Growing up in Illinois farmland, Bell didn't really have access to water or to sailing, but he is enjoying it now.
"Always viewed it as the iconic sailboat race of Michigan, and even beyond that in that it is an iconic Michigan event that we have that other states don't because of the Great Lakes,"says Bell.
Every year, Bell looks forward to one moment during the race more than others.
"It's usually Sunday morning,"he says. "Details takes the long course, and it's when we get to the buoy and make the turn. Everyone's gotta go around the buoy, and you see everyone come together. It's a real ‘all hands on deck' moment, and it's important to get right."
Bell's Brewery is a pioneer of the craft beer industry in Michigan. What first began as a home brewing supply store in 1983 has risen to being the first brewery to sell beer on-site thanks to integral legislation in 1993; to being named this year by the American Brewing Association to not only having the No. 1 Top-Ranked Beer in Two Hearted Ale, but also to being named the Best Brewery.
Both Werner and Wilkins say the race isn't always smooth sailing, and have experienced a couple of close calls out on the water.
"There are always storms," Wilkins recalls. "Two years ago, there was significant storm, with wind, rain, and we took our sails down and drifted through it. Il Mostro, with Ken Reed, had their canvas up and was barreling 20 knots underneath us and came pretty close to crashing into us."
Werner had an instance where a forestay snapped on them and the team almost lost the mast. The forestay is a piece of equipment that keeps the mast from falling backward.
"We managed to keep the rig stabilized," he said. "But it was a big deal. Last year, there were a fair number of storms during the race. When you're racing, there's no place to go. You just have to deal with it. The last storm we faced, we went right through the middle of it. To go either side would have taken too long and been off course, not sure what conditions we would or would not get, just went straight through. It seemed to pay off. Got good wind, but not damaging, came through no problem. Sailing is a very humbling sport."
The race typically takes about two days to complete.
Overall the race is celebrated as a long-standing tradition that dates back to 1925 and 12 boats to the spectacle it is now. More than 200 vessels are entered in this year’s race, which proves to yet again bring prosperity to the Port Huron area.
"There is, of course, an economic impact on the east coast of Michigan, particularly in the Port Huron area." says Smotherman. "But there is also an economic impact on northern and western Michigan as well, the result of boats traveling to their respective home harbors or vacation homes after the race has concluded."

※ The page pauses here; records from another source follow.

According to PET-OMat-S (machine-learned potential), RuAg6Pd2 in Immm has a compression modulus of 116 GPa.

At the optB88-vdW level, WTa3Te8 in P-6m2 shows a density of states N(E) averaged over approximately EF ± 0.4 eV of 0.584 states/eV per atom.

According to DFT-PBEsol, D0a Ni3Nb has a density of states N(E) averaged over approximately EF ± 0.2 eV of 0.650 states/eV per atom.

According to PBEsol+DMFT, Ni2Pt2Co3Mn in P-4m2 (at p = 8 GPa) has a largest lasting magnetic moment of any d shell in the paramagnetic regime of 3.534 μ_B and a largest instantaneous d-electron local moment of 3.708 μ_B.

According to SevenNet-0 (machine-learned potential), ordered Fe3Ga0.5In0.5 in P4/mmm (cell parameters taken from Fe6GaAl) has a compression modulus of 183 GPa.

At the DFT-PBEsol level, ZnCdSr2O2Se2 in P3m1 (cell parameters taken from Sr2CdZnO2S2) shows a hole eff. mass (directional harmonic avg.) of 0.428 m_0, a GH of 28.27 GPa, a polycrystalline Young's modulus (Hill) of 76.14 GPa, a C11 of 128.8 GPa and a C12 of 75.78 GPa.

At the MACE-MPA-0 (machine-learned potential) level, ordered AlAs0.5Sb0.5 in Aem2 shows a lowest ω_opt(Γ) (< 0 if imaginary) of 59.91 cm⁻¹.

According to DFT-HSE06, Ca2CdSbBi in Cmc21 has a calculated band gap Eg of 0.62 eV.

At the DFT-HSE06 level, V2CSb in P63/mmc (+3% (0001) biaxial strain) shows a calculated band gap Eg of 0.00 eV.

At the rSCAN level, HfRb4Se4 in I-42m (cell parameters taken from Rb4HfS4) shows a calculated lowest direct band-gap energy E_dir of 2.759 eV.

According to DFT-r2SCAN, L12-ordered Cu3Ag (remark: without LO-TO splitting) has a highest optical phonon frequency at Γ of 224 cm⁻¹.

At the DFT (LDA) level, AlSrGeH in P3m1 shows a calculated band gap Eg of 0.49 eV.

At the DFT-PBEsol level, BP in P42/mnm shows an atomic volume of 12.2 Å³/atom. As measured, BP (F-43m) has a volume of 11.68 Å³/atom (diffraction).

At the DFT-r2SCAN level, FeLuNSe in P4/mmm (remark: not the ground state; doubtful: the run may have ended in a false, metastable or unconverged electronic or spin state) shows a density of states N(E) averaged over approximately EF ± 0.2 eV of 0.704 states/eV per atom, a Fermi velocity averaged over the Fermi surface of 2.457 10⁵ m/s and an electron spin polarization in an energy window around EF of -76.81 %.

According to DFT-r2SCAN, ScAl2Ga2N5 in C2 has an energy measured from that of the Imm2 ordering with an unlike-pair fraction of 40% of 3.538 meV per atom.

At the DFT-r2SCAN level, CdAg2SiS3Te in P1 shows an atomic volume of 24.4 Å³/atom.

At the r2SCAN-L level, Pt2UGe2 in I4/mmm (remark: doubtful: it includes the strain energy of another functional's geometry) shows a ΔHf of -0.55 eV atom⁻¹.

According to DFT-r2SCAN, Ni5V in Cmmm (+3% [001] uniaxial strain) has a lattice parameter a of 3.467 Å, a b lattice parameter of 10.29 Å, a unit-cell parameter c of 3.639 Å, a density of 8.806 g/cm3, a mean nearest-neighbor separation of 2.424 Å and a min. Ni–1NN distance of 2.412 Å.

According to rVV10, NbTi2Te6 in C2/m has a ΔHf of -0.53 eV atom⁻¹.

At the DFT-HSE06 level, La2InTe in R-3m shows an atomic volume of 34.6 Å³/atom.

At the DFT-HSE06 level, A15 Fe shows a magnetization M of 2.97 μ_B/atom. Measurements on Fe (Im-3m) find a saturation moment per atom of 2.22 μB (magnetization).

According to DFT-r2SCAN, ZrTiSi in I4/mmm has an atomic volume of 17.6 Å³/atom.

At the SevenNet-0+D3(BJ) (machine-learned potential) level, Al3Ga4As7 in P1 shows an atomic volume of 22.8 Å³/atom.

According to DFT-HSE06, Ga2SiSe in I-42d (shear strain of +4.5% between the [100] and [001] directions) has a strong-absorption onset (α = 10 μm⁻¹) of 2.478 eV, an optical reflectance for 589 nm light of 33.18 %, a n at 589 nm of 3.709, an optical constant k at λ = 589 nm of 0.170, a n at 193 nm of 1.764 and an optical constant k at λ = 193 nm of 2.646.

First-principles data

Calculations on LiTaIrAl (#216) with DFT (r2SCAN) yield a formation energy from the elements of -0.75 eV/atom.
Calculations on Sb substituting for Sn in TiNbZnSn (Pmmm) (1 in 8) with DFT (r2SCAN) yield a substitutional energy of 0.07 eV.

Bell concurs that things are pretty stable with the way that the race is set up.
"We have a great racing chair in Trish Smotherman, and I think their committee is doing a great job finding some consensus in rules, in the course. There's a steadiness there, and racers like to be able to count on what's going to happen. It's in good shape."
Whatever the economic impact the race has on the state, the racers are glad to be a part of it.